The torch used: the Fenix TK11

We have selected the Fenix TK11 for this test. It can be used both with CR123A batteries and a 18650 accumulator. It has an average light output of 258 Lumen and therefore no extreme stress on the accumulators should be expected.

The graph clearly demonstrates that there are significant differences between the life of the various batteries and accumulators. The life varies from more than 1 hour for the RCR123A accumulators with a capacity of 750 mAh to more than 3.5 hours for the Eden 3400 mAh 18650 accumulator.
The small fluctuations in brightness stay within 2 to 3 percent and fall within the measuring accuracy.

The measured temperature varies (after heating of the lamp) between 38 and 42 degrees Celsius. We think there is no relevant conclusion to be drawn from this. That's why the temperature is not included in the graph.

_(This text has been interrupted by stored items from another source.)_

First-principles data

[HSE06 hybrid DFT] SrO (Pm-3m): volume per atom = 15.0 Å3/atom [experiment: SrO (Fm-3m): volume = 17.18 Å³/atom (diffraction)]
[r2SCAN meta-GGA] CsRbK2Ca4Bi4 (I4mm): volume per atom = 42.8 Å3/atom
[HSE06 hybrid DFT] NbCoNi (Cmcm): volume per atom = 12.6 Å3/atom
[r2SCAN+D3(BJ)] C₂H₆Hg (P2₁/c): volume per atom = 10.5 Å3/atom
[GGA-PBEsol] Y3ScGa2Se6 (Cm), +0.8% biaxial strain in the (100) plane: volume per atom = 23.4 Å3/atom
[GGA-PBEsol] Rb2TeO4 (I4/mmm): volume per atom = 16.1 Å3/atom
[GGA-PBEsol] InGaO₃ (P6₁), -3% [0001] uniaxial strain: volume per atom = 15.7 Å3/atom [experiment: unstrained InGaO3 (P63/mmc): volume = 11.42 Å³/atom (diffraction)]
[HSE06 hybrid DFT] WCo₃Si₅ (I4̄m2), -0.8% (001) biaxial strain: volume per atom = 12.9 Å3/atom
[MACE-MPA-0 (machine-learned potential)] CoCuO₄ (I4₁md), external pressure of 4 GPa: volume per atom = 9.3 Å3/atom
[r2SCAN+D3(BJ)] KOsOBr₄ (C2/m): volume per atom = 25.2 Å3/atom
[optPBE-vdW] RuRh2Al3 (P4/mmm): volume per atom = 13.6 Å3/atom
[GGA-PBEsol] CuHg₂InSe₄ (Cm): volume per atom = 26.4 Å3/atom
[GGA-PBEsol] Au₃PS₄ (P4̄3m): volume per atom = 20.5 Å3/atom
[r2SCAN meta-GGA] Pt₃Ni₄Cu (I4/mmm), external pressure of 15 GPa (remark: doubtful): volume per atom = 11.9 Å3/atom
[PET-MAD-S 1.6 (machine-learned potential)] MoB (molybdenum monoboride) (I4₁/amd): volume per atom = 10.3 Å3/atom [experiment: volume = 10.23 Å³/atom (diffraction)]
[MACE-MPA-0 (machine-learned potential)] In₂BiSb (P2₁/m), +1.5% (100) biaxial strain: volume per atom = 31.7 Å3/atom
- amorphous InGaZnO4 cooled from the melt at 270 K/ps, O atom (bonded to 2 In and 1 Zn; 2.86 Å from the defect) at an O vacancy holding one H (charge -1; as H on metal; the missing O was bonded to 1 In, 1 Ga and 2 Zn; nearest metals Ga at 1.9 Å, Zn at 2.4 Å, Zn at 2.5 Å, In at 2.9 Å and Ga at 3.4 Å): LAK on r²SCAN geometries (remark: such values missed their lab check; a learned potential made the glass; it may ionize in a larger cell; metals trap two of the electrons, and in HSE06 such forms are almost never as stable as charge +1) NQCC C_Q for ¹⁷O 3.90 MHz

Calculated properties

MgPb₂S₃ [P-3m1, #164], (11-20) surface, t_film = 12.0 Å / HISS (remark: doubtful: the cells may differ in a second way, such as a distortion that only some of them made, so their differences needn't come from the stated change) / calculated direct band gap: 2.542 eV
ScSe₂ [C2/m, #12], (001) surface, t_film = 10.4 Å / HSE06 hybrid DFT / calculated band gap E_g: 1.8 eV
BaCuBi [P-6m2] / DFT (PBEsol) (remark: without LO-TO splitting) / top zone-centre optical mode: 158 cm-1
Zr₃RhCo₂Ga₃, (10-10) film, thickness ≈ 12 Å, indices referred to the ordered cell, Fe substituted for the outermost Co / DFT (PBEsol) / work function: 4.0 eV
CdAt₂ [P-3m1, #164], sheet, thickness of 3 layers / HSE06+D3 / calculated direct band gap: 2.443 eV
Zr3SiGe2 [C2/c] / DFT-LDA (remark: doubtful: it includes the strain energy of another functional's geometry) / formation energy referenced to the Cmcm phases of ZrSi and ZrGe: 7.351 meV per atom
TiV₂ [Fd-3m, #227], substitutional W impurity at the Ti site, 1 out of 8 / MVS / average DOS within approximately ±0.4 eV of the Fermi level: 2.036 states/eV per atom
Ta₄CN [C2/m, #12], (010) surface, t_film = 7.7 Å / r2SCAN meta-GGA / average DOS within approximately ±0.2 eV of the Fermi level: 0.624 states/eV per atom
In3Al2Sb5 [Cm] / HSE06 hybrid DFT / calculated width of the largest electronic gap close to E_F: 0.990 eV / calculated occupied-unoccupied gap: 0.990 eV
ordered PdSnTe₃.₅Se₀.₅ [P1, #1] / DFT (PBEsol) / calculated density: 7.055 g cm⁻³ / average distance from each atom to its closest neighbor: 2.703 Å / unit-cell parameter a: 6.716 Å / b: 6.835 Å / c lattice constant: 7.313 Å / mean nearest-neighbour (NN) distance of selenium for a coordination number of 2: 2.606 Å
FeCoB₂ [P2₁/c, #14] / r2SCAN meta-GGA / magnetization M: 0.3 Bohr magnetons per atom
perovskite ZnGeO₃ [Pnma, #62], (001) surface, t_film = 10.0 Å / DFT-LDA / E_vac − E_VBM: 7.2 eV
Ba₄N₂HBr [R-3m, #166], neutral H monovacancy, vs. pure elements, 32 atoms/cell / HSE06 hybrid DFT / defect formation energy: 1.0 eV
ordered Mg₀.₂₅Cd₀.₇₅S [P3m1, #156] / mBEEF / calculated width of the largest electronic gap close to E_F: 2.291 eV / calculated occupied-unoccupied gap: 2.291 eV
Pt4Cu3Al3 [P1] / HSE06 hybrid DFT / average DOS within approximately ±0.4 eV of the Fermi level: 0.308 states/eV per atom
Ga4Al4N7P [Pm], Pb substituting for Al (site 1 of 4), 1 in 8 / SCAN+rVV10 (remark: doubtful: it includes the strain energy of another functional's geometry) / substitutional energy: 5.7 eV
In2S [P31m] / BEEF-vdW (remark: doubtful: it includes the strain energy of another functional's geometry) / E_f: -0.3 eV per atom
HfZrCoAs [P2₁/m, #11], (001) surface, t_film = 14.0 Å / HSE06 hybrid DFT / average DOS within approximately ±0.2 eV of the Fermi level: 0.463 states/eV per atom
Au₁₂CuIn₃ [P4/mmm, #123], substitutional Ga impurity at the In site (site 1 of 2), 1 out of 6 / r2SCAN meta-GGA / average DOS within approximately ±0.4 eV of the Fermi level: 0.311 states/eV per atom
BaZnAl₃, (100) film, approximately 13 Å thick, with Cd on the outermost Zn sites / DFT (PBEsol) / average distance from each atom to its closest neighbor: 2.814 Å / thickness t measured between outermost atomic centres: 11.59 Å / nearest-neighbor distance between a substituted site and the rest of the film: 2.693 Å
stannite Cu₂HgSiTe₄, substitutional Pb impurity at the Hg site, 1 out of 4 / r2SCAN+rVV10 / total spin magnetic moment of the cell: 0.000 μB / highest spin moment of any atom: 0.000 μB
MgLi2SiSe4 [I-42m] / DFT (PBEsol) / bulk modulus K: 38 GPa
ordered CdS₀.₂Se₀.₈ [Immm, #71], (100) surface, t_film = 7.9 Å / r2SCAN meta-GGA / γ_surf: 0.6 J m⁻²
Hf₂ZrSn₂S₁₀ [Cm, #8], sheet, 1L nanosheet / HSE06+D3(BJ) / calculated band gap E_g: 1.7 eV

However it is visible that the indicated capacity cannot be directly calculated in terms of life. You could expect that (based on the same lamp). Apparently the definition of the capacity by the manufacturer differs considerably.

Conclusion

  • The smaller CR123A batteries are only recommended for occasional use. For more intensive use than fifteen minutes a week, it already is cheaper to switch to a 18650 accumulator (based on a life of 3 years of a 18650 accumulator and including the purchase of a charger that usually lasts longer than 3 years).
  • For intensive use the high capacity of the Eden 18650 3400 mAh is recommended for its long life.
  • For less intensive use (think less than 2 hours) a 18650 accumulator with a smaller capacity like the Eden 2600 mAh should be considered to save costs because extra charging is no problem with these accumulators.